May 13, 2011 § Leave a comment
Written by Chris Provenzano and C. Gaby Mitchell, based on a story by Provenzano and Scott Seeke
Directed by Aaron Schneider
Starring Robert Duvall, Bill Murray, Lucas Black and Sissy Spacek
Hollywood is often derided for a lack of interesting characters in their films and stories that are too convoluted to understand with stakes always too high or too low and nothing in the middle that truly matters. Get Low is the inverse. The characters are richly drawn and interwoven with interesting, grounded relationships, personality quirks and human qualities. People laugh at the slightly ridiculous without being offensive or stupid, they tell each other jokes off handedly in an otherwise serious conversation, much like real life. The individual moments in Get Low make for a very pleasant viewing experience, ensconced in low-key old time-y Southern locales that ooze warmth and Americana, like a warm slice of apple pie.

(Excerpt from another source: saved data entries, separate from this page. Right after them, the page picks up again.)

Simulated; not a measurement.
{"material": "amorphous Ta₆₉Ga₂₆Bi₅ oxide", "nominal_atomic_percent": {"Bi": 1.57, "Ga": 8.15, "O": 68.65, "Ta": 21.63}, "how_its_cells_were_made": "The learned potential PET-MAD-S 1.6 cooled 6 melts of about 102 atoms (starting temperature 3800 to 4500 K) at 84 to 99 K/ps, with its pressure corrected to DFT's, to 45% of their starting temperature, and then to 300 K in a few ps. VASP, in r²SCAN+rVV10 without spin, then relaxed each glass's atoms and volume at 0 K. Springs kept the hot anions from pairing. So fast a quench leaves more disorder than a real glass has, and the composition may really crystallise or unmix.", "cells": 6, "density": {"method": "The volume that VASP's r²SCAN+rVV10 gave after the learned potential's quench.", "known_error": "It was 4% from the measured density (root mean square) in 45 oxide glasses and dense films.", "g_per_cm3": 7.15}, "thermal_conductivity": {"method": "Calculated by the harmonic theory of Allen and Feldman, in r²SCAN+rVV10 without spin, by our plane-wave PAW DFT code. That relaxed each cell's atoms again at its volume, to 0.003 eV/Å, and found its force constants by perturbation theory, at 500 eV and Γ. They were interpolated to 4×4×4 wavevectors, with the long-ranged forces of the Born charges. A mode's diffusivity sums its couplings to the others by the heat flux, and we gave that sum's delta function a Gaussian's standard deviation of 1 to 1.1 meV, which is four spacings of the lower half of the modes. The modes have Bose–Einstein statistics, and the structure is frozen at every temperature. Anharmonicity, the long free paths of sound waves, any electrons' heat and a film's interfaces are left out.", "known_error": "It usually reads low, and it failed its check on films. For about 55 bulk oxide glasses at room temperature, it gave a median 0.8 of the measured value, and 0.65 to 1.1 for eight in ten. About a quarter of those were measured as diffusivities, which we multiplied by our own heat capacities. For 19 oxide and nitride films the median was 0.8 too, but that range was 0.5 to 1.6, and it predicted the changes between one laboratory's films no better than assuming none. In–Zn and In–Ga–Zn oxides read 0.45 to 0.75, and no oxide of Hf or Zr could be checked. Other temperatures are nearly unchecked, and the cold values can be much lower still, as Si₃N₄'s was at 100 K.", "numerical_tests": "In tests on three to fourteen oxide cells each, other k-points, a higher cutoff or HSE06 moved the value at 300 K by under 2%. Twice the atoms moved Al₂O₃'s by 2%, and SiO₂'s by −1 ± 8%. VASP's force constants, with our own sum, agreed within 3% in two cells.", "cautions": ["Some of these results are doubtful; see the notes after them."], "at_300_k_w_per_m_k": 0.655, "its_standard_error_over_the_cells": 0.02, "by_cell_at_300_k_w_per_m_k": {"1": 0.634, "2": 0.666, "3": 0.709, "4": 0.627, "5": 0.691, "6": 0.6}, "thermal_diffusivity_at_300_k_mm2_per_s": 0.293, "by_temperature_w_per_m_k": {"100 K": 0.347, "150 K": 0.463, "200 K": 0.547, "250 K": 0.609, "300 K": 0.655, "400 K": 0.715, "500 K": 0.751, "600 K": 0.773}, "notes_on_the_results": {"cautions": ["In cells 3, 4 and 5, some interpolated modes away from Γ are imaginary, and are left out.", "In cell 3, halving or doubling the Gaussian changes the value at 100 K by 11%."]}}, "minimum_thermal_conductivity": {"method": "Cahill and Pohl's formula, for comparison, with the speeds of sound from Voigt's averages of VASP's r²SCAN+rVV10 elastic constants. For those a learned potential proposed how the ions follow a strain.", "known_error": "For about 75 oxides and nitrides, the value at 300 K was a median 1.0 times the measured one, and 0.7 to 1.6 for eight in ten. Such cells' Young's moduli average about a fifth under the measured ones, so the speeds are probably a tenth low.", "longitudinal_and_transverse_speeds_km_per_s": [4.11, 2.2], "at_300_k_w_per_m_k": 0.77, "at_high_temperature_w_per_m_k": 0.83}, "thermodynamics": {"method": "Our harmonic sums over the same r²SCAN+rVV10 modes of our DFT code, at constant volume.", "known_error": "They weren't checked against measurements. They leave out anharmonicity, expansion, the glass transition and the configurational entropy.", "heat_capacity_j_per_g_k": {"100 K": 0.138, "150 K": 0.2, "200 K": 0.248, "250 K": 0.285, "300 K": 0.312, "400 K": 0.349, "500 K": 0.371, "600 K": 0.385}, "vibrational_entropy_at_300_k_j_per_k_and_mole_of_atoms": 20.5, "zero_point_energy_mev_per_atom": 71.0}, "vibrations": {"method": "Our sums over the same harmonic r²SCAN+rVV10 modes and Allen–Feldman diffusivities of our DFT code, with the cells pooled. A participation ratio is 1 where all atoms share a mode's energy equally.", "known_error": "They weren't checked against measurements. In four cells of various glasses, VASP's wavenumbers agreed within about 5 cm⁻¹ (root mean square). So small a cell describes the lowest band poorly, and overstates a localised mode's participation ratio.", "columns": ["per cent of the modes", "their mean diffusivity in mm²/s", "per cent of the conductivity at 300 K", "their mean participation ratio at Γ", "per cent of the infrared intensity at Γ, by the Born charges of every cell"], "by_wavenumber_per_cm": {"0 to 100": [11.4, 0.478, 24.8, 0.23, 0.8], "100 to 200": [18.2, 0.309, 24.8, 0.35, 4.3], "200 to 300": [16.5, 0.278, 18.8, 0.37, 11.2], "300 to 400": [13.2, 0.255, 12.4, 0.34, 14.2], "400 to 500": [11.5, 0.184, 6.8, 0.24, 12.5], "500 to 600": [7.7, 0.174, 3.6, 0.16, 15.4], "600 to 700": [7.4, 0.242, 3.8, 0.18, 20.4], "700 to 800": [5.8, 0.257, 2.6, 0.2, 12.6], "800 to 900": [4.2, 0.291, 1.7, 0.17, 4.8], "900 to 1000": [3.8, 0.171, 0.7, 0.11, 3.5], "1000 to 1100": [0.4, 0.034, 0.0, 0.05, 0.2]}}, "dielectric_response": {"method": "Perturbation theory in r²SCAN+rVV10 by our DFT code, on a shifted 2×2×2 mesh, with the ions' part from the harmonic modes at Γ. One soft mode can dominate that part in a cell, so these are medians over every cell.", "known_error": "These weren't themselves checked against measurements. In 356 oxide cells both constants were a median 2% above those of a method in VASP, whose static constant erred by about 25% against measured oxides. That one was 1.6 to 1.8 times too high for five of nine films with much La or Zr, and only 0.4 to 0.6 of the four highest measured constants, those of Nb₂O₅, SrTa₂O₆, LaLuO₃ and a bismuth borate.", "electronic_dielectric_constant": 4.1, "static_dielectric_constant": 17.5, "mean_born_charges_e": {"Bi": 4.43, "Ga": 3.33, "O": -2.37, "Ta": 5.9}}, "run_times": ["r²SCAN+rVV10 relaxation, perturbation theory with a field and Allen–Feldman sums in our DFT code, 6 runs (102 atoms): 587 to 803 s each on 16 vCPUs (AMD EPYC)."]}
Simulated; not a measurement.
{"formula": "FrAgPaS3", "space_group": "Cmcm", "property": "electric field gradients and quadrupole couplings", "method": {"name": "r²SCAN+rVV10", "program": "dft", "known_error": "In our tests on 74 crystals, none a known magnet or with a U, 83 quadrupole couplings lay typically 10% from the measured ones, but small ones can be far off, and in four salts with nearly degenerate d orbitals Fe's Mössbauer splittings were mostly 1.6 to 3 times too large."}, "notes": ["The gradients are for atoms at rest. Vzz is the tensor's principal value of largest size. A coupling is the size of eQVzz/h, for the isotope's tabulated quadrupole moment Q (Stone, IAEA, INDC(NDS)-0833, 2021). A site's number counts its element's sites in the structure's order.", "Spin–orbit coupling is left out, which can move the gradients at and beside Pa. In our tests it moved some heavy elements' by next to nothing, and Bi's in Bi₂Se₃ by over half.", "We haven't compared a gradient at Fr with measurement, so the known error doesn't cover it.", "The gradients are those of the magnetic state, whose order, uneven filling of the orbitals or slight distortion can give a site a gradient or an asymmetry that the structure's symmetry forbids. Where it makes a site's atoms differ, the largest is given. An NQR line leaves out the hyperfine field of that order, which would split it.", "The remaining notes are on the crystal's structure and ground state.", "Nearly all the compounds of Fr from which the hull is built are copies of like elements' compounds, so a missing competing phase is likelier than usual.", "Few compounds of Pa have been made, so a missing competing phase is likelier than usual.", "A partly filled 5f shell has several states in r²SCAN, and a calculation can end in one that is up to 0.1 eV per atom above the lowest, with another gap and another ranking of the magnetic orders.", "r²SCAN puts the filled 5f levels of protactinium too high and the empty ones too low, so the real gap may be much wider than r²SCAN's.", "With spin–orbit coupling a gap in r²SCAN+rVV10 is usually too narrow, so it needn't be nearer the real one than the gap without.", "r²SCAN+rVV10 can choose the wrong magnetic order, or give one to a crystal that really has none."], "caution": "Some of these results are doubtful; see the notes after them.", "values": {"sites": {"Fr": {"Vzz_1e21_V_per_m2": 18.2, "asymmetry": 0.16}, "Ag": {"Vzz_1e21_V_per_m2": -3.94, "asymmetry": 0.5}, "Pa": {"Vzz_1e21_V_per_m2": null}, "S1": {"Vzz_1e21_V_per_m2": -3.41, "asymmetry": 0.9, "Vzz_axis": "along c", "isotope": "33S", "quadrupole_coupling_size_MHz": 5.73, "highest_NQR_line_MHz": 3.23}, "S2": {"Vzz_1e21_V_per_m2": 5.3, "asymmetry": 0.09, "Vzz_axis": "towards a neighbouring Ag", "isotope": "33S", "quadrupole_coupling_size_MHz": 8.9, "highest_NQR_line_MHz": 4.46}}}, "structure": {"cell": {"a": 4.162, "b": 15.401, "c": 10.63}, "sites": [["Fr", "4c", 0, 0.2589, 0.25], ["Ag", "4c", 0, 0.5443, 0.25], ["Pa", "4a", 0, 0, 0], ["S", "4c", 0, 0.9469, 0.25], ["S", "8f", 0, 0.3842, 0.5393]], "relaxed_in": "r²SCAN+rVV10", "starting_structure": "a guess, made by putting other elements into another crystal's structure, with its cell estimated from like compounds, by learned potentials and a fit to DFT's volumes"}, "ground_state": {"method": "r²SCAN+rVV10", "program": "dft", "energy_above_hull_meV_per_atom": 48, "magnetic_order": "antiferromagnetic"}, "notes_on_the_results": {"notes": ["In 10²¹ V/m², Vzz comes out as −14.0 (asymmetry 0.83) at Pa. That isn't given as a value, since the f shell may be partly filled, and this calculation can't be relied on for which of its orbitals are filled.", "By Löwdin's projections, S1's p orbital along the axis of Vzz holds 1.55 electrons, and the two across it 1.61 each on average; S2's p orbital along the axis of Vzz holds 1.56 electrons, and the two across it 1.60 each on average. These counts move charge from anions to cations, so they compare only between sites with like neighbours, and to about 0.03 electron. In our tests an imbalance of under 0.2 electron followed the gradient poorly.", "Where the asymmetry is near 1, Vzz's sign and axis say little.", "The remaining notes are on the crystal's structure and ground state.", "The ground state's moments on protactinium are the spins alone, without the orbital moments that spin–orbit coupling brings. The real moments on protactinium, and their order, may be quite different, or they may vanish.", "The ground state's band edges weren't searched for again with spin–orbit coupling, so its gap with that may be too wide."]}, "run_times": {"this_property": ["r²SCAN+rVV10 single point with electric field gradients (24 atoms, 60 k-points, spin-polarised): 9.2 min on 16 vCPUs (Intel Xeon).", "r²SCAN+rVV10 single point (24 atoms, 60 k-points, spin-polarised): 8.6 min on 16 vCPUs (Intel Xeon).", "Together these used 4.7 vCPU-hours."]}}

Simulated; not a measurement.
{"formula": "KC6O3NH2Cl2", "space_group": "P-1", "property": "a calculation that gave no result", "of": {"calculation": "a search for hops corrected by DFT", "settings": {"ion": "K", "by": "interstitial", "directions": 3}}, "method": {"name": "a search for hops corrected by DFT, for the crystal as relaxed in r²SCAN+rVV10", "program": "UPET 0.3.1, and the DFT code"}, "notes": ["The remaining notes are on the crystal's structure and ground state.", "The gap in r²SCAN+rVV10 is typically 20 to 30% too narrow, by our tests."], "structure": {"cell": {"a": 4.321, "b": 6.66, "c": 14.718, "alpha": 88.63, "beta": 81.11, "gamma": 77.17}, "sites": [["K", "2i", 0.1753, 0.2, 0.4474], ["C", "2i", 0.1415, 0.9765, 0.7765], ["C", "2i", 0.1683, 0.0343, 0.8629], ["C", "2i", 0.2543, 0.0741, 0.693], ["C", "2i", 0.3163, 0.1984, 0.8734], ["C", "2i", 0.4188, 0.2339, 0.7097], ["C", "2i", 0.4423, 0.2959, 0.7987], ["O", "2i", 0.2116, 0.0173, 0.6156], ["O", "2i", 0.2809, 0.5346, 0.3474], ["O", "2i", 0.4221, 0.7211, 0.4452], ["N", "2i", 0.4245, 0.6689, 0.364], ["H", "2i", 0.0773, 0.9535, 0.9222], ["H", "2i", 0.4357, 0.5819, 0.1937], ["Cl", "2i", -0.0301, 0.7699, 0.7631], ["Cl", "2i", 0.3469, 0.272, 0.9832]], "relaxed_in": "r²SCAN+rVV10", "starting_structure": "a measured one from the Crystallography Open Database"}, "ground_state": {"method": "r²SCAN+rVV10", "program": "dft", "energy_above_hull_meV_per_atom": 484, "magnetic_order": "none"}, "notes_on_the_results": {"notes": ["No barrier is given for interstitial K in all three directions, since one candidate hop's saddle wasn't reached or wasn't sought, and the learned potential's rough energy halfway along it, 0.80 eV in this supercell, leaves open that this hop gives a lower path, once 0.15 eV is allowed for that energy's error. The search ran in the learned potential PET-MAD, in a supercell of 120 atoms that repeats every 9.7 Å, with the crystal's lattice held. The interstitial is made by adding K⁺, against a uniform background charge. As the potential relaxes it in this supercell, without DFT, the interstitial can rest in several forms. Form A is at (0.66, 0.35, 0.10), with 4 C at 2.89 to 3.27 Å, 5 Cl at 2.92 to 3.30 Å and 2 H at 2.46 to 2.64 Å. Form B, which is 0.15 eV higher, is at (0.20, 0.55, 0.11), with 4 C at 2.74 to 3.06 Å, 4 Cl at 2.90 to 3.14 Å and 1 H at 2.36 Å. Form C, which is 0.72 eV higher, is at (0.24, 0.60, 0.62), with 1 N at 2.52 Å, 5 O at 2.57 to 2.81 Å, 1 Cl at 2.87 Å and 2 K at 2.84 to 3.31 Å. Form D, which is 0.74 eV higher, is at (0.04, 0.47, 0.54), with 7 O at 2.56 to 2.94 Å, 3 N at 2.87 to 3.21 Å and 2 K at 2.91 Å. In r²SCAN+rVV10, form A is the lowest, and form B is 0.13 eV higher. Energies are counted from the interstitial's lowest form, and the potential's values, in the same supercell, are in brackets. Those values, all of the potential's other figures below and the lengths of the hops come from structures that the potential relaxed and DFT didn't. The interstitial's hops calculated in r²SCAN+rVV10 are one from form A to form B, of 6.09 Å along [120], with its saddle at 0.70 eV (0.79); one from form D to form D, of 1.25 Å, at 0.75 eV (0.81); one from form C to form D, of 1.96 Å, at 0.82 eV (0.83); one from form A to form C, of 5.15 Å, at 0.92 eV (1.00). The potential's own energies, on structures that it relaxed and DFT didn't, give 1.00 eV in this supercell. Taken as they stand, DFT's give a path in all three directions at 0.92 eV. That figure fails a check, so it may be far off, and doesn't count as a value. The path also needs 3 other kinds of hop, with lower saddles, which only the potential calculated. In the supercell the potential has 0.44 eV for the saddle that limits its own easiest path, and on the same structures, with no atom moved, a second potential, PET-OMat, has 0.41 eV.", "The remaining notes are on the crystal's structure and ground state.", "Its volume ends 7% smaller than in the measured structure from which it began. The calculation leaves out thermal and zero-point expansion."]}, "run_times": {"this_calculation": ["The learned potential PET-MAD, relaxations and nudged elastic bands for an interstitial's hops, then single points of the smaller cell in PET-OMat (121 atoms, at least 49 paths, minima and saddles relaxed again with 241 atoms): 5.3 h on 16 vCPUs (Intel Xeon).", "The learned potential PET-MAD, finite-difference Hessian to precondition DFT's steps, 6 runs (121 atoms): 4.1 to 4.7 min each on 4 vCPUs (AMD EPYC), summing to 26 min.", "r²SCAN+rVV10 single point, 15 runs (121 atoms, 1 k-point, charged cell): 10 to 21 s each on 16 vCPUs, summing to 3.3 min.", "Together these used 87 vCPU-hours."]}}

Robert Duvall is perfectly adequate as the folksy, cooky old codger who’s been a recluse for many years over a shameful incident in his past that has born from it a legend about him being the veritable boogy man. He wants to plan a funeral while he’s alive and make amends with the town. He does this with the help of a local funeral parlor operated by the dryly comic Bill Murray. Murray is pleasant and appealing, but basically coasts through his performance. Lucas Black, a fine young actor who limits his potential by refusing to hide his thick as molasses Alabama accent is great as Murray’s assistant and Sissy Spacek is nice to see as the functional romantic interest and humanizing counterpoint for Duvall’s ancient curmudgeon.
At the end of the film, after what build up there is, nothing much happens. This is a beautiful story with no real point, beautifully drawn characters with no real point. Perhaps the film makers knew there was no pay off, hence they had to fill the first 90% of the film with the best characterizations and individual scenes of the year.
Bill Murray is nothing short of brilliant and Robert Duvall proves there is plenty of room left in Hollywood for the elder statesmen to steal shows without resorting to anything less than subtlety, but this story falls of the rails with some magnificent performances en tow.